About Us

Our Mission

Disability Inclusion Society (DIS) is a grassroots, nonpartisan, Disability Rights Organization dedicated to:

  • Advocating for Disability Rights and Inclusion 
  • Empowering Disability Voices
  • Creating Disability Inclusive Spaces 
  • Celebrating Disability Culture and Identity

Disability Inclusion Society (DIS) promotes, supports and creates Disability inclusive platforms including:

  • Disability Rights Advocacy 
  • Political Advocacy 
  • Disability Culture and Inclusion Education 
  • Creative Arts and Expression 
  • Intersectional Anti-Ableism and Community Collaboration 

The Acronym

The terms “Disability” and “Disabled” are often viewed as negative or as unspoken taboos. Euphemisms such as “differently abled”, “special needs” or “mentally/physically challenged” are infantilizing and minimize or erase our identities and experiences. Disability Inclusion Society (DIS) is committed to embracing and empowering the identity and diversity of our community, the genuine experiences of our culture; the Disability Culture.

Our Logo

One of the most prominent symbols of Disability in the world is the International Symbol of Access: a stick person using a wheelchair. In designing our logo, DIS sought to use that recognition in a more organic and empowering depiction of Disability. Thus, the center of our logo features one of the most renowned Disabled figures in mythological antiquity, the Greek god Hephaestus sitting in his winged chair.

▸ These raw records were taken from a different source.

Calculated properties

According to r2SCAN meta-GGA, glaserite-type Rb3LuP2O8 has a magnetic moment of 0.00 μB per atom.
At the r2SCAN meta-GGA level, PbTlAg2Th2 in #156 shows a magnetic moment of 0.00 μB per atom.
At the r2SCAN meta-GGA level, AgMoO2(AsO4) in P212121 shows a calculated Kane energy at the minimum direct band gap of 0.01 eV.
At the optB86b-vdW level, PtMgI6 in #149 shows a ΔHf of -0.47 eV/atom.
At the HSE06 hybrid DFT level, Pb2TiGeO6 in I4mm shows a calculated smallest direct gap of 3.39 eV, a crystal density of 7.95 g/cc and an energy above the lowest-energy combination of other phases of 68 meV per atom.
According to r2SCAN meta-GGA, Co8S9Cl60 in #143 has a magnetic moment of 0.00 μB per atom.
According to DFT-LDA, OsLuB4 in #65 has an absorption length at 30.4 nm (TDDFT) of 12.5 nm, an absorption length at 58.4 nm (TDDFT) of 8.1 nm, a reflectivity at 30.4 nm (TDDFT) of 3.01 % and a reflectivity at 58.4 nm (TDDFT) of 24.9 %.
According to the learned potential PET-MAD, at its own relaxed structure and not DFT's, MoBe4C3 in R-3m has a volume after relaxation with a machine learning potential of 7.67 Å³ per atom, a formation energy from a machine learning potential at its own optimized geometries of -0.165 eV/atom and a MLIP energy above competing phases (MLIP-relaxed structures) of 86 meV per atom.
At the r²SCAN+rVV10 level, CsSb3Te2 in C2 shows a ΔHf of -0.35 eV/atom.
According to r²SCAN, from the optical spectrum, Ba2AcNb7O17 in P2/m (wavelength: 555, thickness: 200) has a Drude plasma frequency of 2.26 eV.
According to r²SCAN+rVV10, PbS in #62 has a lowest optic-mode frequency ω_opt,min of 14 cm-1 and a frequency of the highest optical mode at the Γ point (LO–TO splitting included) of 262 cm-1.
At the r²SCAN+rVV10 level, Ge5Sb2Se8 in #8 shows a crystal density of 5.68 g/cc, an energy above the lowest-energy combination of other phases of 47 meV per atom and an E_coh per atom of 3.38 eV/atom.
At the r2SCAN meta-GGA level, TiScH3 in #160 shows a crystal density of 3.36 g/cc, an E_coh per atom of 3.69 eV/atom and a density of states at the Fermi energy of 0.35 per eV per atom.
According to r²SCAN+rVV10, CaLiP in #194 has a lowest optical phonon frequency at Γ of 109 cm-1 and a frequency of the highest optical mode at the Γ point (LO–TO splitting included) of 502 cm-1.
According to r2SCAN meta-GGA, BiLiF4 in #14 has a crystal density of 5.78 g/cc and an E_coh per atom of 3.90 eV/atom.
According to DFT (PBEsol), BaHF in #129 (compare: mixture) has a V_PBEsol of 16.89 Å³ per atom and a PBEsol formation energy of -2.172 eV/atom.
At the r2SCAN meta-GGA level, Hf2AlN MAX phase in P63/mmc shows a ΔHf of -1.17 eV/atom.
According to r2SCAN meta-GGA, Ruddlesden–Popper TiSmNaO4 in #129 has a ΔHf of -3.24 eV/atom.
At the r2SCAN meta-GGA level, SnNbS4 in P-3m1 shows a crystal density of 4.19 g/cc, an energy above the lowest-energy combination of other phases of 57 meV per atom, an E_coh per atom of 4.38 eV/atom and a density of states at the Fermi energy of 0.25 per eV per atom.
According to r2SCAN meta-GGA, TiCaLi2O4 in #62 has a magnetic moment of 0.00 μB per atom.
At the r2SCAN meta-GGA level, LiCl in P63mc shows an elastic shear modulus of 9.3 GPa and a Young's modulus of 24.9 GPa. Experimentally, LiCl (NaCl structure, Fm-3m) has a Young's modulus of 47.97 GPa (polycrystal, 298 K, Voigt-Reuss-Hill average of single-crystal constants, from single-crystal elastic constants). Experimentally, LiCl (rock salt, Fm-3m) has a shear modulus of 20.04 GPa (300 K, Hill average of single-crystal constants, ultrasonic pulse).
According to r2SCAN meta-GGA, PbGeF6 in #166 has a magnetic moment of 0.00 μB per atom.
At the r2SCAN meta-GGA level, Ga2Zr in #65 shows an electrical resistivity due to phonon scattering at 300 K in the direction of highest conductivity, calculated with r²SCAN of 16.70 uOhm cm, a r2SCAN electrical resistivity anisotropy ratio (max/min) of 1.77, a phonon-limited resistivity at 77 K from the Ziman formula (r2SCAN) of 3.17 uOhm cm, a phonon-limited (1/ρ)(dρ/dT) at T = 300 K from r2SCAN of 0.362 % per K, a Drude relaxation time at 300 K (r2SCAN) of 13.6 fs and a r2SCAN plasma frequency of 4.20 eV.
According to HSE06 hybrid DFT, TlCuBe2Te4 in I-4 has a calculated smallest direct gap of 0.92 eV.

Many know Hephaestus for his role as the blacksmith god, craftsman of Olympus, but he is also the only god in Greek mythology to be noted as having a disability and to claim it. Many tellings go as far as to use ableist descriptions, like “deformed,” “lame,” and “imperfect.” Homeric texts describe Hephaestus as the son of the queen of Olympus, Hera, who cast him from the mountain of the gods upon seeing his disability — an apt metaphor for the everyday ableism that displaces many Disabled people from society. After falling for an entire day, Hephaestus landed in the sea where he was rescued by Thetis, the mother of Achilles, and would live among the sea nymphs while he perfected his craft in the belly of a volcano.

The Disabled god crafted his winged chair, a fleet of golden automatons, and many other famous objects in mythology before he finally created a throne so beautiful that Hera would be unable to resist it. Hephaestus offered this to his banisher, who predictably sat on the throne only to be trapped by invisible fetters. Once Hera was imprisoned, Hephaestus was able to reclaim his rightful place among his fellow deities, establish an elite workshop where he would smith metal for the greatest figures in mythological Greece, and most of all, find a sense of fellowship in the face of ableism.